Four Keys to Becoming a World Champion Curler and Successful at Organizational Change
This article by Dawn-Marie Turner caught our attention and contains some useful advice.
Speaking to the Certified Management Consultants of Manitoba Jeff Stoughton the 2011 World Curling Champion described the exhilaration as he made the winning shot and reach his goal of becoming the best curler in the world. He credited his success to four key things, preparation, trust, belief and support. These same keys are also important to remember when facilitating organizational change.
1. Prepare for every event regardless of its size. Jeff prepares for every curling event. One part of his preparation includes throwing at least 50 curling rocks every day.
Successful organizational change requires people preparation. Most of the “resistance to change” that leaders tell me about is because people were unprepared, they lacked the information, knowledge or skills to move through the change process. One of the simplest but most powerful things you can do to help people prepare for change is to give them the information, time and opportunity to recognize the need for the change, and understand what it means for them.
2. Trust yourself and your team. As Jeff stated, “We all had the same goal, I trusted everyone to do their part to reach the goal”. The team also trusted Jeff to assess each situation accurately, call the right plays, guide the team and make the shots.

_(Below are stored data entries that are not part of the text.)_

Computed values

## CdHg2ZnTe4 (Pmm2, no. 25), ε_[001] = +2.4%, uniaxial
DFT-r2SCAN results
unit cell dimension a: 4.515 angstrom
unit-cell parameter b: 9.057 angstrom
unit cell dimension c: 6.603 angstrom
crystallographic density Dx: 6.700 g/cm³
mean nearest-neighbour (NN) spacing: 2.752 angstrom
shortest bond length from Hg to its first coordination sphere: 2.844 angstrom

## SrLa2FeO6 (R-3, no. 148)
DFT-PBEsol results
unit cell dimension a: 5.955 angstrom
unit cell dimension c: 13.31 angstrom
crystallographic density Dx: 6.302 g/cm³
mean nearest-neighbour (NN) spacing: 2.045 angstrom

## 2H-Si0.5Ge0.5, ε_[1-100] = -2.25%, uniaxial
DFT-PBEsol results
unit cell dimension a: 3.840 angstrom
unit cell dimension c: 6.457 angstrom
crystallographic density Dx: 3.999 g/cm³
mean nearest-neighbour (NN) spacing: 2.369 angstrom
shortest bond length from Si to its first coordination sphere: 2.369 angstrom
longest Si bond length in the first coordination shell: 2.406 angstrom

## SrCaFeNbO6 (F-43m), at 5 GPa
DFT-PBE results
unit cell dimension a: 7.714 angstrom
crystallographic density Dx: 5.388 g/cm³
mean nearest-neighbour (NN) spacing: 2.066 angstrom
shortest bond length from Ca to its first coordination sphere: 2.728 angstrom
longest Ca bond length in the first coordination shell: 2.728 angstrom
ΔV/V: -5.340 %

## NbZrTi2Si4 (Pmmm), +2.4% uniaxial strain along [001]
DFT-PBEsol results
unit cell dimension a: 3.590 angstrom
unit-cell parameter b: 4.417 angstrom
unit cell dimension c: 7.767 angstrom
crystallographic density Dx: 5.289 g/cm³
mean nearest-neighbour (NN) spacing: 2.613 angstrom
shortest bond length from Nb to its first coordination sphere: 2.696 angstrom

## Na4Ti3Mn2O12 (P-3, no. 147)
PBE+U results
unit cell dimension a: 5.315 angstrom
unit cell dimension c: 9.519 angstrom

## thiospinel CoNi2S4 (Fd-3m, no. 227)
DFT-PBE results
unit cell dimension a: 9.397 angstrom
crystallographic density Dx: 4.877 g/cm³
mean nearest-neighbour (NN) spacing: 2.182 angstrom
shortest bond length from Co to its first coordination sphere: 2.139 angstrom
longest Co bond length in the first coordination shell: 2.139 angstrom
experiment: a = 9.424 Å (X-ray and neutron powder diffraction)

## TaMoS2Se2 (P3m1, no. 156), -1.5% (0001) biaxial strain
PBE+D3(BJ) results
unit cell dimension a: 3.240 angstrom
unit cell dimension c: 12.41 angstrom
crystallographic density Dx: 7.339 g/cm³
mean nearest-neighbour (NN) spacing: 2.466 angstrom
shortest bond length from Se to its first coordination sphere: 2.530 angstrom
longest Se bond length in the first coordination shell: 2.575 angstrom

## ScSn3As4 (Pm-3m, no. 221)
DFT-PBE results
unit cell dimension a: 5.745 angstrom
crystallographic density Dx: 6.137 g/cm³
mean nearest-neighbour (NN) spacing: 2.872 angstrom

## NaLi2F3 (Immm), at 4.5 GPa
DFT-PBEsol results
unit cell dimension a: 2.885 angstrom
unit-cell parameter b: 4.253 angstrom
unit cell dimension c: 8.816 angstrom
crystallographic density Dx: 2.881 g/cm³
mean nearest-neighbour (NN) spacing: 1.981 angstrom
shortest bond length from Na to its first coordination sphere: 2.127 angstrom

## rhombohedral BiFeO3 (R3c, no. 161), -2.25% (0001) biaxial strain
DFT-PBE results
unit cell dimension a: 5.492 angstrom
unit cell dimension c: 14.27 angstrom
crystallographic density Dx: 8.360 g/cm³
mean nearest-neighbour (NN) spacing: 2.016 angstrom
shortest bond length from Fe to its first coordination sphere: 1.940 angstrom
longest Fe bond length in the first coordination shell: 2.137 angstrom
experiment: unstrained BiFeO3 (rhombohedral R3c): density = 8.33 g/cm³ (powder, X-ray density, XRD Rietveld); unstrained BiFeO3 (rhombohedral, R3c): a = 5.578, c = 13.862 Å (powder, XRD Rietveld)

## ordered Hf0.5Ti0.5O2 (Pmmn, no. 59), at a pressure of 10 GPa
DFT-PBE results
unit cell dimension a: 3.442 angstrom
unit-cell parameter b: 3.475 angstrom
unit cell dimension c: 10.15 angstrom
crystallographic density Dx: 7.942 g/cm³
mean nearest-neighbour (NN) spacing: 1.977 angstrom
shortest bond length from Ti to its first coordination sphere: 1.940 angstrom
experiment: Hf0.5Ti0.5O2 (Pbcn) at ambient pressure: density = 7.21 g/cm³

## CsRb3Fe2O5 (C2/c)
PBE+U results
unit cell dimension a: 7.326 angstrom
unit-cell parameter b: 18.14 angstrom
unit cell dimension c: 7.411 angstrom
lattice parameter β (conventional cell): 104.2 degrees

## Sc3RuIr2P3 (Amm2, no. 38), -2% (010) biaxial strain
DFT-PBEsol results
unit cell dimension a: 3.719 angstrom
unit-cell parameter b: 11.16 angstrom
unit cell dimension c: 6.228 angstrom
crystallographic density Dx: 9.163 g/cm³
mean nearest-neighbour (NN) spacing: 2.479 angstrom
shortest bond length from P to its first coordination sphere: 2.365 angstrom

## ordered PbS0.75Se0.25 (Pmmm, no. 47)
DFT-r2SCAN results
unit cell dimension a: 4.261 angstrom
unit-cell parameter b: 6.028 angstrom
unit cell dimension c: 8.526 angstrom
crystallographic density Dx: 7.614 g/cm³
mean nearest-neighbour (NN) spacing: 2.993 angstrom
shortest bond length from S to its first coordination sphere: 2.968 angstrom

## EuCo2C2 (I4/mcm, no. 140)
PBE+U results
unit cell dimension a: 6.138 angstrom
unit cell dimension c: 8.281 angstrom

The ability to build and maintain trusting relationships during organizational change is critical to your success. However, before you can gain the trust of others you must demonstrate that you trust them. You demonstrate your trust or lack of trust, through the information you communicate, the nature of your relationships and the actions you take and don’t take. I will talk more about trust in upcoming blog posts.
3. Belief in your capability to achieve the outcome. Jeff didn’t win every curling match but his unwavering belief that they could be world champions enabled him to continue even during losses and other set backs.
Successful organizational change needs everyone affected by the change to believe in the need for change, the outcome and their own capacity to navigate the white space. These beliefs are the foundation of healthy organizational change. When these beliefs are present there is a willingness to persevere through the discomfort and achieve the intended outcome.
4. Support the team and accept and acknowledge the support from other people. Jeff talked about the many people that contributed to his success. His family, friends, team, fans and sponsors were all part of a large network that supported his journey.
Successful organizational change also requires a broad network of support. A network of people throughout all levels of the organization who believe in the change, trust in his own capability to make the changes required and are prepared to assist the organization to achieve its intended outcome. One of the first steps in ensuring support for your change is to identify and involve the change recipients (the people affected by the change) in creating their destiny.
Balancing Organizational Change
Finally, Jeff had to balance his goal of becoming a world champion with a full time job, family and other commitments. He had to set priorities he had to let go of one thing in order to another that fit better with his priorities. You face the same challenge when attempting change in your organization, you must balance the need for change with your daily operational needs. To be successful you need to align every change with your strategic and operational goals, set priorities (strategically and operationally) including the necessary resources, and communicate these priorities to everyone involved.
Thanks to Jeff Stoughton for sharing his powerful story.